Conditional Text Replacement

The text_case_when() method gives you predicate-based replacement logic. Each case is a tuple of (predicate_function, replacement_text), where the predicate receives the cell text as a string and returns True or False. The first matching predicate determines the replacement.

(
    gt_tbl
    .text_case_when(
        (lambda x: x == "100", "Complete"),
        (lambda x: int(x) > 0, "In Progress"),
        (lambda x: x == "0", "Not Started"),
        locations=loc.body(columns="progress")
    )
)
status priority progress
Data collection DONE high Complete
Analysis IN_PROGRESS high In Progress
Report writing NOT_STARTED medium Not Started
Peer review DONE low Complete

This approach is particularly powerful when your replacement logic depends on the value itself (such as numeric thresholds) rather than exact string matching.

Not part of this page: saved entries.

Relaxed structures from a DFT study of the aqueous equilibrium [Fe(H2O)6]³⁺ + C3H6NO2⁻ ⇌ [Fe(C3H7NO2)(OH)(H2O)4]²⁺ + H2O; ligand, in any protonation state: L-alaninate

They can include metastable forms and fragments. Learned potentials proposed many of the starting structures.

A dissolved species (3 C, 1 Fe, 16 H, 1 N and 7 O atoms, charge +2, sextet), relaxed in B3LYP-D4 in a continuum of water:
28
pbc="F F F"
Fe -1.022 -0.288 1.66
N 2.305 0.371 -1.432
C 1.063 0.957 -2.024
C 0.767 0.313 -3.374
C -0.096 0.814 -1.035
O -1.197 1.297 -1.356
O 0.161 0.203 0.055
H 2.525 0.787 -0.517
H 2.213 -0.645 -1.29
H 1.258 2.033 -2.147
H 1.619 0.452 -4.055
H 0.567 -0.764 -3.258
H -0.116 0.791 -3.819
O -0.453 1.606 2.408
O -2.625 0.636 0.712
O -1.981 -0.792 3.142
O 0.789 -1.116 2.405
O -1.418 -2.07 0.578
H 0.693 -1.885 2.992
H -0.773 -2.299 -0.112
H -2.258 0.956 -0.172
H -1.614 -1.344 3.851
H -0.451 1.696 3.376
H 3.111 0.529 -2.052
H -3.377 0.052 0.517
H 1.45 -1.364 1.736
H -1.545 -2.874 1.11
H 0.402 1.949 2.099

A dissolved species (3 C, 1 Fe, 14 H, 1 N and 6 O atoms, charge +2, sextet), relaxed in B3LYP-D4 in a continuum of water:
25
pbc="F F F"
Fe -0.607 0.521 -0.578
N 1.194 -0.538 -0.15
C 0.926 -1.699 0.736
C 1.436 -1.455 2.157
C -0.581 -1.986 0.751
O -1.34 -1.046 0.241
O -1.033 -3.015 1.234
H 1.897 0.087 0.255
H 1.566 -0.85 -1.052
H 1.417 -2.591 0.32
H 2.524 -1.294 2.138
H 0.953 -0.573 2.604
H 1.223 -2.33 2.787
O 0.539 2.035 -1.452
O -0.745 -0.298 -2.475
O -2.38 1.524 -0.993
O -0.592 1.595 1.191
H -0.543 1.089 2.021
H 1.432 2.238 -1.122
H -0.714 0.302 -3.241
H -2.651 1.66 -1.917
H 0.042 2.329 1.268
H -1.462 -0.934 -2.642
H 0.092 2.891 -1.574
H -2.594 2.339 -0.507

A dissolved species (3 C, 1 Fe, 14 H, 1 N and 6 O atoms, charge +2, sextet), relaxed in B3LYP-D4 in a continuum of water:
25
pbc="F F F"
Fe -1.795 0.952 0.344
N 2.578 0.309 -0.219
C 1.92 -0.799 -0.977
C 2.408 -2.152 -0.468
C 0.401 -0.661 -0.894
O -0.307 -1.464 -1.51
O -0.033 0.308 -0.159
H 2.362 0.262 0.787
H 3.601 0.257 -0.322
H 2.199 -0.663 -2.032
H 3.501 -2.216 -0.567
H 2.129 -2.296 0.587
H 1.955 -2.951 -1.069
O -2.516 2.389 -0.49
O -2.99 0.246 1.851
O -0.888 2.037 1.906
O -2.66 -0.577 -0.774
H -3.256 -0.276 -1.48
H -0.699 2.969 1.701
H -3.332 -0.663 1.795
H -2.14 2.741 -1.314
H -2.74 0.41 2.777
H -1.902 -1.067 -1.209
H -0.072 1.67 2.287
H 2.277 1.235 -0.553

A dissolved species (3 C, 1 Fe, 16 H, 1 N and 7 O atoms, charge +2, sextet), relaxed in B3LYP-D4 in a continuum of water:
28
pbc="F F F"
Fe -0.451 1.435 1.001
N -0.242 -2.22 -1.69
C 0.765 -2.42 -0.602
C 2.153 -2.623 -1.2
C 0.719 -1.243 0.378
O 1.419 -1.295 1.394
O -0.064 -0.277 0.046
H -0.271 -3.041 -2.311
H -0.017 -1.398 -2.268
H 0.449 -3.317 -0.05
H 2.871 -2.82 -0.393
H 2.149 -3.487 -1.881
H 2.475 -1.727 -1.753
O -1.154 3.339 1.642
O -1.698 1.801 -0.743
O 0.595 1.126 2.478
O 1.032 2.516 -0.053
O -2.251 0.702 1.832
H -1.189 -2.078 -1.315
H -0.831 4.108 1.143
H -2.118 3.444 1.708
H -1.803 2.726 -1.02
H -1.454 1.306 -1.542
H 1.066 0.267 2.378
H 0.975 2.503 -1.024
H 1.949 2.282 0.17
H -2.153 -0.016 2.48
H -2.924 0.407 1.196

A dissolved species (3 C, 1 Fe, 16 H, 1 N and 7 O atoms, charge +2, sextet), relaxed in B3LYP-D4 in a continuum of water:
28
pbc="F F F"
Fe -1.116 -0.22 0.507
N 1.064 0.416 -2.307
C 2.112 -0.212 -1.447
C 2.826 0.859 -0.625
C 1.504 -1.296 -0.546
O 0.215 -1.291 -0.407
O 2.252 -2.103 -0.002
H 0.605 -0.277 -2.911
H 1.486 1.123 -2.922
H 2.825 -0.709 -2.121
H 3.616 0.391 -0.022
H 3.29 1.598 -1.294
H 2.123 1.373 0.047
O -0.903 1.269 -0.592
O -1.454 -1.865 1.843
O -2.699 -1.061 -0.584
O 0.252 0.444 1.968
O -2.626 0.703 1.72
H 0.315 0.884 -1.731
H -1.383 2.095 -0.42
H -1.826 -1.657 2.716
H -0.681 -2.432 2.003
H -3.301 -1.649 -0.097
H -3.259 -0.44 -1.079
H 0.07 0.202 2.892
H 0.453 1.395 1.965
H -2.33 1.493 2.203
H -3.43 0.969 1.243

A dissolved species (3 C, 1 Fe, 14 H, 1 N and 6 O atoms, charge +2, sextet), relaxed in B3LYP-D4 in a continuum of water:
25
pbc="F F F"
Fe -1.164 -1.291 0.654
N 1.472 2.061 -1.601
C 1.9 0.802 -0.921
C 2.936 1.097 0.159
C 0.674 0.098 -0.374
O 0.831 -1.027 0.208
O -0.475 0.589 -0.475
H 1.062 2.734 -0.936
H 0.769 1.886 -2.333
H 2.331 0.155 -1.7
H 3.273 0.153 0.606
H 2.507 1.733 0.949
H 3.804 1.604 -0.286
O -3.147 -0.65 0.618
O -0.946 -0.078 2.349
O -1.51 -2.06 -1.262
O -1.19 -2.884 1.532
H 2.279 2.52 -2.048
H -3.585 -0.604 -0.249
H -3.364 0.176 1.084
H -1.14 0.87 2.25
H -1.408 -0.372 3.153
H -2.118 -2.816 -1.319
H -1.784 -1.432 -1.953
H -2.008 -3.262 1.895

A dissolved species (3 C, 1 Fe, 16 H, 1 N and 7 O atoms, charge +2, sextet), relaxed in B3LYP-D4 in a continuum of water:
28
pbc="F F F"
Fe -0.857 -0.487 0.751
N 0.481 0.3 -2.512
C 1.802 0.259 -1.816
C 2.165 1.65 -1.299
C 1.791 -0.772 -0.68
O 0.631 -1.186 -0.274
O 2.859 -1.151 -0.211
H 0.232 -0.615 -2.909
H 0.511 0.97 -3.292
H 2.544 -0.075 -2.555
H 2.207 2.362 -2.137
H 1.425 2.002 -0.565
H 3.152 1.617 -0.821
O -1.373 0.754 -0.541
O -0.372 -1.874 2.313
O -2.157 -2.006 0.113
O 0.362 0.86 1.822
O -2.409 0.072 2.125
H -0.295 0.588 -1.859
H -2.1 1.375 -0.38
H -0.691 -1.662 3.206
H 0.572 -2.087 2.404
H -2.439 -2.652 0.783
H -2.961 -1.723 -0.355
H 0.414 0.74 2.785
H 0.187 1.804 1.67
H -2.366 0.991 2.438
H -3.315 -0.054 1.795

A dissolved species (3 C, 1 Fe, 16 H, 1 N and 7 O atoms, charge +2, sextet), relaxed in B3LYP-D4 in a continuum of water:
28
pbc="F F F"
Fe 0.545 -0.551 -1.8
N -1.813 0.45 2.018
C -0.535 1.224 2.092
C 0.258 0.814 3.329
C 0.263 1.028 0.801
O -0.196 0.172 -0.026
O 1.299 1.702 0.652
H -1.638 -0.563 1.947
H -2.376 0.719 1.199
H -0.819 2.285 2.152
H 1.166 1.427 3.398
H 0.547 -0.246 3.274
H -0.345 0.978 4.235
O 2.106 0.813 -1.655
O 1.603 -1.906 -0.556
O 1.128 -1.301 -3.37
O -1.157 -1.824 -1.682
O -0.618 0.967 -2.704
H 1.791 -2.778 -0.942
H -1.862 -1.518 -1.086
H -1.373 1.29 -2.184
H 0.775 -2.131 -3.728
H 2.994 0.419 -1.662
H 1.984 1.265 -0.762
H -1.592 -2.043 -2.524
H -2.384 0.613 2.858
H 1.209 -2.072 0.317
H -0.961 0.768 -3.591

A dissolved species (3 C, 1 Fe, 14 H, 1 N and 6 O atoms, charge +2, sextet), relaxed in B3LYP-D4 in a continuum of water:
25
pbc="F F F"
Fe 1.252 1.25 0.576
N -2.076 -2.147 -0.26
C -0.721 -1.959 -0.861
C -0.814 -1.867 -2.381
C -0.074 -0.735 -0.244
O -0.677 -0.007 0.578
O 1.121 -0.444 -0.588
H -2.51 -3.009 -0.619
H -2.035 -2.222 0.766
H -0.122 -2.833 -0.566
H -1.289 -2.774 -2.781
H -1.398 -0.985 -2.684
H 0.197 -1.786 -2.802
O 1.74 0.091 2.251
O 2.93 1.873 0.253
O 0.424 2.612 1.921
O 0.276 2.345 -0.921
H -2.705 -1.363 -0.487
H 2.424 0.449 2.843
H 1.01 -0.209 2.82
H 3.275 2.67 0.688
H 0.228 2.291 2.818
H -0.359 3.109 1.627
H -0.694 2.401 -0.873
H 0.598 3.25 -1.074

A dissolved species (3 C, 1 Fe, 14 H, 1 N and 6 O atoms, charge +2, sextet), relaxed in B3LYP-D4 in a continuum of water:
25
pbc="F F F"
Fe -0.313 0.833 -0.48
N 0.938 -0.522 0.583
C 0.342 -1.878 0.543
C 0.74 -2.744 1.73
C -1.175 -1.736 0.361
O -1.956 -2.641 0.613
O -1.561 -0.583 -0.136
H 1.894 -0.534 0.217
H 0.995 -0.183 1.551
H 0.687 -2.349 -0.393
H 0.301 -3.747 1.632
H 1.834 -2.848 1.767
H 0.391 -2.296 2.674
O 1.321 2.127 -0.618
O -1.542 2.1 -1.578
O 0.289 0.03 -2.292
O -0.896 1.856 1.219
H 1.122 3.029 -0.925
H 1.924 2.224 0.14
H -1.342 2.274 -2.514
H -1.846 2.937 -1.187
H -0.374 -0.453 -2.816
H 0.776 0.604 -2.91
H -1.791 1.681 1.559
H -0.759 2.819 1.258

A dissolved species (3 C, 1 Fe, 16 H, 1 N and 7 O atoms, charge +2, sextet), relaxed in B3LYP-D4 in a continuum of water:
28
pbc="F F F"
Fe -0.799 0.325 0.909
N 1.534 -1.842 -0.793
C 2.007 -0.585 -1.448
C 1.237 -0.349 -2.747
C 1.874 0.612 -0.497
O 2.498 1.639 -0.746
O 1.095 0.467 0.53
H 2.072 -2.052 0.057
H 1.652 -2.64 -1.431
H 3.076 -0.718 -1.661
H 0.164 -0.215 -2.549
H 1.623 0.553 -3.24
H 1.375 -1.204 -3.424
O -0.513 -0.477 2.833
O -1.338 1.469 -0.774
O -0.709 2.233 1.883
O -2.862 0.465 1.483
O -1.017 -1.328 0.075
H -0.019 0.071 3.467
H -0.113 -1.363 2.864
H -1.702 2.353 -0.6
H -1.934 1.042 -1.413
H 0.159 2.491 2.235
H -1.354 2.407 2.589
H -3.495 0.447 0.745
H -3.152 -0.23 2.099
H -1.873 -1.784 0.078
H 0.516 -1.786 -0.523

A dissolved species with 12 outer waters (3 C, 1 Fe, 40 H, 1 N and 19 O atoms, charge +2, sextet), relaxed in B3LYP-D4 in a continuum of water:
64
pbc="F F F"
Fe -1.264 0.771 0.525
N 1.989 0.866 -2.713
C 0.895 1.756 -3.186
C 0.305 1.224 -4.49
C -0.172 1.903 -2.097
O -1.169 2.605 -2.356
O 0.027 1.275 -1.006
H 2.472 1.256 -1.871
H 1.625 -0.08 -2.455
H 1.336 2.752 -3.35
H 1.094 1.132 -5.251
H -0.159 0.238 -4.334
H -0.459 1.919 -4.864
O -0.918 2.703 1.205
O -2.849 1.559 -0.614
O -2.503 0.312 1.867
O 0.325 0.013 1.639
O -1.348 -1.061 -0.525
H 0.049 -0.827 2.137
H -0.485 -1.297 -0.978
H -2.391 2.075 -1.335
H -2.144 -0.068 2.684
H -1.116 2.813 2.177
H 2.695 0.748 -3.448
H -3.36 0.84 -1.065
H 1.156 -0.24 1.143
H -1.605 -1.842 0.035
H 0.024 2.993 1.103
O 1.745 3.29 1.275
H 1.994 4.216 1.417
H 1.782 2.859 2.164
O -2.281 -3.025 1.076
H -2.419 -3.926 0.748
H -3.177 -2.599 1.124
O -1.134 2.953 3.868
H -1.771 2.343 4.271
H -0.256 2.517 3.974
O 2.576 -0.703 0.41
H 2.992 0.159 0.157
H 3.196 -1.154 1.001
O 1.323 -4.052 -2.831
H 1.033 -4.794 -2.278
H 2.237 -4.272 -3.072
O -4.462 -1.408 1.086
H -3.83 -0.714 1.406
H -4.508 -1.244 0.124
O 1.001 -1.593 -1.651
H 1.159 -2.487 -2.039
H 1.634 -1.482 -0.905
O 3.29 1.787 -0.385
H 2.782 2.398 0.208
H 4.196 2.128 -0.42
O -0.355 -2.174 2.88
H -1.043 -2.573 2.301
H 0.447 -2.736 2.767
O 1.329 1.775 3.511
H 1.002 1.051 2.925
H 1.969 1.37 4.115
O 2.016 -3.552 2.471
H 1.913 -4.48 2.211
H 2.573 -3.585 3.266
O -3.887 -0.723 -1.638
H -4.149 -0.86 -2.561
H -2.966 -1.048 -1.557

Targeting Different Locations

All text methods support the locations= argument, which defaults to loc.body() when not specified. You can target other parts of the table as well.

Transforming Row Group Labels

df_grouped = pl.DataFrame({
    "name": ["Alice", "Bob", "Charlie", "Diana"],
    "team": ["team_alpha", "team_alpha", "team_beta", "team_beta"],
    "score": [92, 87, 95, 78],
})

(
    GT(df_grouped, rowname_col="name", groupname_col="team")
    .text_replace(
        pattern=r"team_(\w+)",
        replacement=r"Team \1",
        locations=loc.row_groups()
    )
)
score
Team alpha
Alice 92
Bob 87
Team beta
Charlie 95
Diana 78

The row group labels are transformed from "team_alpha" and "team_beta" to "Team alpha" and "Team beta". This keeps the source data unchanged while presenting a polished label in the table.

Transforming Column Labels

(
    gt_tbl
    .text_transform(
        locations=loc.column_labels(columns="progress"),
        fn=lambda text: text.upper()
    )
)
status priority PROGRESS
Data collection DONE high 100
Analysis IN_PROGRESS high 65
Report writing NOT_STARTED medium 0
Peer review DONE low 100

The "progress" column label is converted to uppercase. You can target any combination of column labels using the columns= argument within loc.column_labels().

Combining Text Methods

You can chain multiple text methods together. They are applied in the order specified, each operating on the result of the previous transformation.

(
    gt_tbl
    .text_case_match(
        ("DONE", "Complete"),
        ("IN_PROGRESS", "In Progress"),
        ("NOT_STARTED", "Not Started"),
        locations=loc.body(columns="status")
    )
    .text_case_match(
        ("high", "High ●"),
        ("medium", "Medium ●"),
        ("low", "Low ●"),
        locations=loc.body(columns="priority")
    )
)
status priority progress
Data collection Complete High ● 100
Analysis In Progress High ● 65
Report writing Not Started Medium ● 0
Peer review Complete Low ● 100

The text transformation methods provide a final layer of control over how your table content appears. Whether you need simple find-and-replace, switch-like mappings, or complex conditional logic, these methods let you shape the text to match your exact presentation needs.